1

Chrome is not the only browser used on the web. Stop developing sites as if it were.

10 months ago from , freelance graphic designer

Once upon a time, Google complained to the U.S. Government that Microsoft was destroying the web with IE and forcing everyone to use their browser so they could control what and how people saw things on the internet. Fast forward 20 years and Google is apparently now in that same place. Developers, Chrome is not the only browser on the web and it's not even the best browser on the web. Please start coding and testing for ALL the major browsers and make sure your site works on them.

Case in point. I purchased a pair of shoes from Nike this morning through their Customize experience.
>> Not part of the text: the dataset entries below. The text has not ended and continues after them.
Ir2NiCu2Al5 (Cm)

Ir2NiCu2Al5 was built from Ru2NiCu2Al5 (Cm; itself made from AlCu by substitution) by replacing Ru by Co, then replacing Co by Ir.

How was it computed?
The geometry is from r2SCAN (our DFT code, 500 eV cutoff) under symmetry constraints. Values from PBEsol (our DFT code) and the machine-learned potential MACE-MPA-0 follow a separate relaxation.

Computing times, on virtual CPUs of a shared AMD EPYC server
Method | k-points | One run
r2SCAN (our DFT code) | 8×8×8 | 3.4 min on 1 CPU
r2SCAN (VASP) | 8×8×8 | not given
PBEsol (our DFT code) | 8×8×8 | 2.7 min on 1 CPU
r2SCAN (our DFT code, second run) | 8×8×8 | 2.1 min on 1 CPU
HSE06 (our DFT code) | 8×8×8 | 89 s on 12 CPUs
HSEsol (our DFT code) | 8×8×8 | 95 s on 12 CPUs
MACE-MPA-0 | n/a | under 1 s on 1 CPU
One run is the wall time to compute the 10-atom cell from scratch, at fixed geometry with those k-points, plus any analysis of its bands, orbitals and charges, which differs between methods.

The properties listed below are for a state with no moment on Ni. The density of states is a broadened average over interpolated bands, and can be 20% or more from the value at the Fermi level itself.

Where are the atoms?
data_Ir2NiCu2Al5
_symmetry_space_group_name_H-M 'Cm'
_symmetry_Int_Tables_number 8
_cell_length_a 11.963
_cell_length_b 4.141
_cell_length_c 6.88
_cell_angle_alpha 90
_cell_angle_beta 123.33
_cell_angle_gamma 90
loop_
_atom_site_label
_atom_site_fract_x
_atom_site_fract_y
_atom_site_fract_z
Al1 0.5061 0 0.5154
Al2 0.1616 0 0.8469
Al3 0.8299 0 0.1363
Al4 0.3631 0 0.7342
Al5 0.6395 0 0.2718
Ni1 0.7447 0 0.7178
Cu1 0.9922 0 0.006
Cu2 0.099 0 0.4391
Ir1 0.2514 0 0.2606
Ir2 0.9124 0 0.5719

What is known of its stability?
At 0 K, MACE-MPA-0 finds no imaginary vibration in a supercell of 80 atoms.

What does the calculation predict?
Property | r2SCAN | PBEsol | MACE-MPA-0
Formation energy (eV/atom) | −0.554 | −0.509 | −0.530
Volume per atom (Å³) | 14.24 | 14.10 | 14.56
Bulk modulus (GPa) | n/a | n/a | 128
Density of states at E_F (states/eV per atom) | 0.38 | 0.40 | n/a

It has no band gap in r2SCAN. It has none in HSE06 or HSEsol either.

BeTlSbCl6 (P3)

The starting structure is a calculated one from the Alexandria database (agm005099964).

The geometry is from r2SCAN+rVV10 (VASP, 450 eV cutoff) under symmetry constraints. Single-point runs followed with the hybrid HSE06 (VASP) and r2SCAN (VASP). Values from rev-vdW-DF2 (VASP) follow a separate relaxation.

Computing times, on virtual CPUs of a shared Intel Xeon server
Method | k-points | One run
r2SCAN+rVV10 (VASP) | 4×4×4 | 3 min on 12 CPUs
rev-vdW-DF2 (VASP) | 4×4×4 | 1.9 min on 4 CPUs
r2SCAN (VASP) | 4×4×4 | 2.3 min on 2 CPUs
HSE12s (VASP) | 3×3×3 | 8.9 min on 6 CPUs
HSE06 (VASP) | 3×3×3 | 9.1 min on 6 CPUs
One run is the wall time to compute the 9-atom cell from scratch, at fixed geometry with those k-points, plus any analysis of its bands, orbitals and charges, which differs between methods. Semilocal runs correct the energies, forces and stresses of HSE12s (VASP) and HSE06 (VASP) for a coarse k-mesh, and a single run's time leaves them out.

Spin-orbit coupling is left out of the properties listed below, though the crystal holds Sb and Tl. The HSE06 k-mesh is coarse, which can put its gap about 0.05 eV off.

The crystal is trigonal (P3). Its primitive cell in extended XYZ format, in Å:
9
Lattice="6.8204 0 0 -3.4102 5.9066 0 0 0 6.0748" pbc="T T T"
Be 0 3.938 1.647
Cl -1.845 4.519 1.627
Cl 0.419 2.05 1.627
Cl 1.425 5.245 1.627
Cl 3.145 0.038 4.589
Cl 5.215 2.704 4.589
Cl 1.871 3.164 4.589
Sb 3.41 1.969 3.199
Tl 0 0 5.25

Be has 3 Cl at 1.93 Å; Tl has 6 Cl at 3.21 to 3.22 Å; Sb has 3 Cl at 2.39 Å.

Band gap (eV): r2SCAN+rVV10 gives 4.03, HSE06 gives 4.75, rev-vdW-DF2 gives 3.55, r2SCAN gives 4.06
Formation energy (eV/atom): r2SCAN+rVV10 gives −1.282, rev-vdW-DF2 gives −1.202
Volume per atom (Å³): r2SCAN+rVV10 gives 27.19, rev-vdW-DF2 gives 28.14
Harmonic-mean electron mass (m_e): HSE06 gives 1.326, rev-vdW-DF2 gives 1.692, r2SCAN gives 1.441
Harmonic-mean hole mass (m_e): r2SCAN+rVV10 gives 6.12, HSE06 gives 2.13, r2SCAN gives 6.29

In r2SCAN+rVV10 the gap is indirect; the valence edge is mainly Cl p; the conduction edge is mainly Sb p and Cl p.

Hexagonal Zr6IrSb2 from first principles

The starting structure is a calculated one from the Open Quantum Materials Database.

How was it computed?
Structure relaxed by r2SCAN in our DFT code. Relaxed separately: PBEsol (our DFT code), the hybrid HISS+SOC (our DFT code) and the machine-learned potential PET-OMat-S.

Computing times, on virtual CPUs of a shared AMD EPYC server
Method | k-points | One run
r2SCAN (our DFT code) | 5×5×9 | 71 s on 1 CPU
r2SCAN (VASP) | 5×5×9 | not given
PBEsol (our DFT code) | 5×5×9 | 42 s on 1 CPU
TPSS (VASP) | 5×5×9 | not given
HISS+SOC (our DFT code) | 5×5×9 | 5.7 min on 16 CPUs
HSE06 (our DFT code) | 5×5×9 | 52 s on 8 CPUs
PET-OMat-S | n/a | under 1 s on 1 CPU
One run is the wall time to compute the 9-atom cell from scratch, at fixed geometry with those k-points, plus any analysis of its bands, orbitals and charges, which differs between methods.

HISS+SOC tends to make a metal's bands too wide and its moments too large, so a GGA is often nearer to measurement. HISS is a doubly range-separated hybrid on PBE, with exact exchange only at middle range. The density of states is a broadened average over interpolated bands, and can be 20% or more from the value at the Fermi level itself. The k-mesh alone can make changes of about 3% in the density of states, so its trend here is hardly resolved.

Where are the atoms?
The crystal is hexagonal, P-62m (No. 189), with a = 7.865 Å, c = 3.675 Å. Its sites are Zr 3f (0, 0.4047, 0), 3g (0, 0.7514, 1/2); Sb 2d (1/3, 2/3, 1/2); Ir 1a (0, 0, 0).

What does the calculation predict?
Method | Formation energy (eV/atom) | Bulk modulus (GPa) | Density of states within 0.4 eV of E_F (states/eV per atom) | Shear modulus (GPa)
r2SCAN | −0.793 | n/a | 0.75 | n/a
PBEsol | −0.740 | 130 | 0.81 | 66
HISS+SOC | n/a | n/a | 0.51 | n/a
PET-OMat-S | −0.680 | 111 | n/a | 51

What is known of its stability?
At 0 K, PBEsol finds no imaginary vibration at the zone centre.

It's really cool by the way and worth a peek. I'd recommend looking at the site on an iPad as well because there's a new 3D design feature for some of the shoes and it's pretty neat to play with. I was in Safari on my desktop and after creating the look I was after I selected the shoe size and hit the "Add to Cart" button. Nothing happened. I refreshed and tried again. Still nothing. I tried another shoe with the same results. I looked at the code and nothing seemed amiss but I started to get suspicious.

I got on a chat with their support but while I was doing this I opened up Microsoft Edge and logged into my Nike account and went through the same steps as before. Lo and behold the button worked this time. Being the curious person I am I left the item in my cart and went back to Safari. After refreshing the page the shoe I designed appeared in my cart and was able to complete the transaction as expected. One button stood in the way of a successful purchase and an unsuccessful one. There are ZERO excuses in this day and age for a shopping cart to function properly in every single browser. Major brands and tiny startups rely on shopping carts working each and every day and to block a browser because your devs are too lazy to get it to work is inexcusable. Nike should fire the team responsible for this oversight and bring on people who are willing to make the open web work instead of telling customers "we recommend Google Chrome for an optimal experience". Let's not go back to the days of the small site badges that stated which browsers the site is optimized for.

This isn't an isolated experience either. While I'll spare the details, Netflix does a similar thing and my suspicion is they want access to personal information Google Chrome is willing to expose that Microsoft Edge and Safari are not. When trying to watch shows on my desktop through Netflix Safari and Edge both display errors that blame the problem on an HDMI cable and security. The site works fine in Chrome though. Same cable. Same system. Different browsers. Maybe there's something in the way Chrome handles the data stream that Safari does not but Edge is based on the same code as Chrome which makes it odd that it wouldn't function the same. An open web depends on transparency and not forcing users to give up their privacy. If my information is so valuable, pay me for it, but don't break the way the site works when I don't play along with your plans.